Additionally, there is a long period of time when the kid has suicidal tendencies and doesn't comprehend any language, and telling stories won't do anything to save his life.

Fear, induced by having made that mistake and paying the price, or induced by elevating your voice, does seem to work, albeit imperfectly.


I had a friend who was cohabiting with a single mom of a 4 year old. He was always quite harsh on the kid I thought, very strict, he didn't hurt him but the kid was sort of scared of him (Because my friend was like 6'6, and looked like a mountain wizard)

So one time I was at the house alone with the kid. I turned my back on him for a couple minutes, he came walking into the living room from the kitchen carrying a butcher knife almost as long as his leg. I yelled at him got that knife away from him. When the mom got home I told her the story and she laughed and said 'oh Damien!' (kid's name was Damien)

When I told my friend later he sort of buried his head in his hands and said something about how hard it was and he was always mean to the kid and having to yell at him because basically he was the only adult in his life that kept him in check. Probably my friend should have found a better way of handling Damien, but on the other hand some situations are more difficult than others.

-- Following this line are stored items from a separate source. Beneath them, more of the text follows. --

Simulation summary

Within PET-MAD-S 1.6 (machine-learned potential), Hf₂AlC (hafnium aluminum carbide) (#194) (fixed Ta₂AlC cell) is found to have a bulk modulus of 217 GPa.
Within DFT-PBEsol, Hf₂Ti₂BiSb (hafnium titanium bismuth antimonide) (#107) is found to have a bulk modulus of 123 GPa.
Cu₂AlInO₄ (copper aluminum indium oxide) (#166) (fixed Cu₂InGaO₄ cell) was studied in DFT-PBEsol, where its bulk modulus equals 128 GPa.
Within DFT-PBEsol, ordered Ba₀.₈Ca₀.₂O (#87) is found to have a bulk modulus of 78 GPa.
the Al-W compound AlW₅ (#12) was studied in DFT-HSE06, where its bulk modulus equals 277 GPa.
Within DFT-PBEsol, Co2NiCuAl4 (Pmm2) is found to have a bulk modulus of 172 GPa.
ScHfAu₄Si₂ (scandium hafnium gold silicide) (#38) was studied in SevenNet-0 (machine-learned potential) (remark: doubtful: it relaxed to a cell whose proportions differ from the given one's by over 8%), where its bulk modulus equals 128 GPa.
Within r2SCAN+rVV10, ordered Ga₀.₅Sc₀.₅N (#164) is found to have a bulk modulus of 181 GPa.
YSc₂Ge₄ (yttrium scandium germanide) (#71) (fixed YSc₂Si₄ cell) was studied in PET-OMat-S (machine-learned potential), where its bulk modulus equals 117 GPa.
MgZn3Hg2S2Se4 (Cm) was studied in PET-OMat-S+D3(BJ) (machine-learned potential), where its bulk modulus equals 58 GPa.
Within DFT-r2SCAN, the Zn-Pt-Sn compound ZnPtSn (#216) is found to have a bulk modulus of 121 GPa.
Within PET-OMat-S (machine-learned potential), PtZn2Al (P63/mmc) is found to have a bulk modulus of 118 GPa.
the La-Cu compound LaCu₅ (#216) was studied in DFT-PBEsol, where its bulk modulus equals 114 GPa.
the Mg-Co-Sn compound MgCo₂Sn (#123) was studied in DFT-PBEsol, where its bulk modulus equals 144 GPa.
VRh (Pmma) (on the lattice of TaRh) was studied in DFT-r2SCAN, where its bulk modulus equals 112 GPa.
Within SevenNet-l3i5 (machine-learned potential), the W-Rh-Pd compound WRhPd₆ (#123) is found to have a bulk modulus of 197 GPa.
Within PET-MAD-S 1.6 (machine-learned potential), Al3Y3AgCuHg (P-6) is found to have a bulk modulus of 74 GPa.
the La-Au-Al compound La₂Au₆Al (#164) was studied in DFT-HSE06, where its bulk modulus equals 94 GPa.
the Hf-Al compound Hf₅Al₄ (#193) was studied in MACE-MPA-0 (machine-learned potential), where its bulk modulus equals 114 GPa.
Cd6S4SeTe (Cm) was studied in PET-OMat-S (machine-learned potential), where its bulk modulus equals 47 GPa.
Within MACE-MPA-0 (machine-learned potential), Fe3AlN4 (R3m) is found to have a bulk modulus of 116 GPa.
Within PET-OMAD-S (machine-learned potential), CoPTe (#198) is found to have a bulk modulus of 134 GPa.
Within DFT-PBEsol, TaNbInC (tantalum niobium indium carbide) (#164) is found to have a bulk modulus of 180 GPa.
GeO₆PbS (#149) was studied in MACE-MPA-0 (machine-learned potential), where its bulk modulus equals 117 GPa.
Within DFT-r2SCAN, NiAs-type MgSe (P63/mmc) is found to have a bulk modulus of 66 GPa. As measured, MgSe (Fm-3m) has a bulk modulus of 62.8 GPa (powder, energy-dispersive X-ray diffraction under pressure).
Within DFT-PBEsol, La₄In₅O₁₃ (lanthanum indium oxide) (#55) is found to have a bulk modulus of 144 GPa.
Within HSE12s, PbGe4O9 (C2) is found to have a bulk modulus of 119 GPa.
PbZn₂O₃ (lead zinc oxide) (#71) (fixed BaZn₂O₃ cell) was studied in DFT-HSE06, where its bulk modulus equals 108 GPa.
Within MACE-MPA-0 (machine-learned potential), Sr₄Bi₂O (strontium bismuth oxide) (#107) (remark: doubtful) is found to have a bulk modulus of 40 GPa.
Within PET-OMat-S (machine-learned potential), the V-Au compound V₄Au (#69) is found to have a bulk modulus of 170 GPa.
Within DFT-PBEsol, InGaAl₂Sb₄ (indium gallium aluminum antimonide) (#160) is found to have a bulk modulus of 50 GPa.
BGaNa₂O₄ (#82) was studied in DFT-PBEsol, where its bulk modulus equals 102 GPa.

So basically, boy acted like normal 4 years old and took an interesting thing into hand? And that is somehow proof that the kid is exceptionally difficult? Four years old holding knife right now is a reason to tell him to put it down or introduce consistent safety rules, but really really it is neither proof of unusual out of control behavior or something that requires instant yelling.

Four years old can be taught to cut soft vegetables under close supervision. However, if you constantly yell at four years old, four years old will learn to ignore everything except yelling.

Not that occasional yelling harms that kid or something. But, yelling often is more of adult emotional reaction, not a rational reaction to real acute danger.


> So basically, boy acted like normal 4 years old and took an interesting thing into hand?

A 4-year-old is old enough to know what they are and aren't allowed to grab, in terms of common household items.

> However, if you constantly yell at four years old, four years old will learn to ignore everything except yelling.

If you consistently show a four-year-old that only yelling will be followed by physical intervention, then they will learn to ignore everything except yelling. If you consistently show a four-year-old that a quiet "I'm going to count to three... one... TWO..." will be followed by physical intervention, then they will learn to pay attention to that.

The default attitude of most four-year-olds is "make me" and if you let them know what will result in you making them do the thing, they will pay attention.


Did I say he was exceptionally difficult? I wouldn't know, since I didn't parent him.


That referred more to your friend. The "having to yell at him because basically he was the only adult in his life that kept him in check". It sounds honestly like an excuse making and rationalization.

Not that I never yelled at kids. I did. But this reaction on that situation sound like that.


Probably, but I wasn't in his shoes. I mean the guy was not the father, came in after the kid had grown some, was with a mother who did not say Damien don't take knives out of the drawer without asking but just laughed about it, and I expect was also from a somewhat disciplinarian background himself.

So, he was probably wrong in how he handled it, but it was quite heartfelt what he said, he was handling it as well as he could, and perhaps that was badly. It was hard for me to second guess him under the circumstance.


The mom was not there at the moment?


the mom was not there when the son came in with the knife. when told about it she laughed, that lovable little scamp. She was not there when my friend unburdened himself about what he considered his obligations to the kid, and what he thought was the difficulties. At any rate, it's a long time ago now. I was just sharing it in that people for various reasons may end up shouting while trying to do their best, then again people may also end up shouting because they are too stressed by situations which is also a problem, but they should be helped then.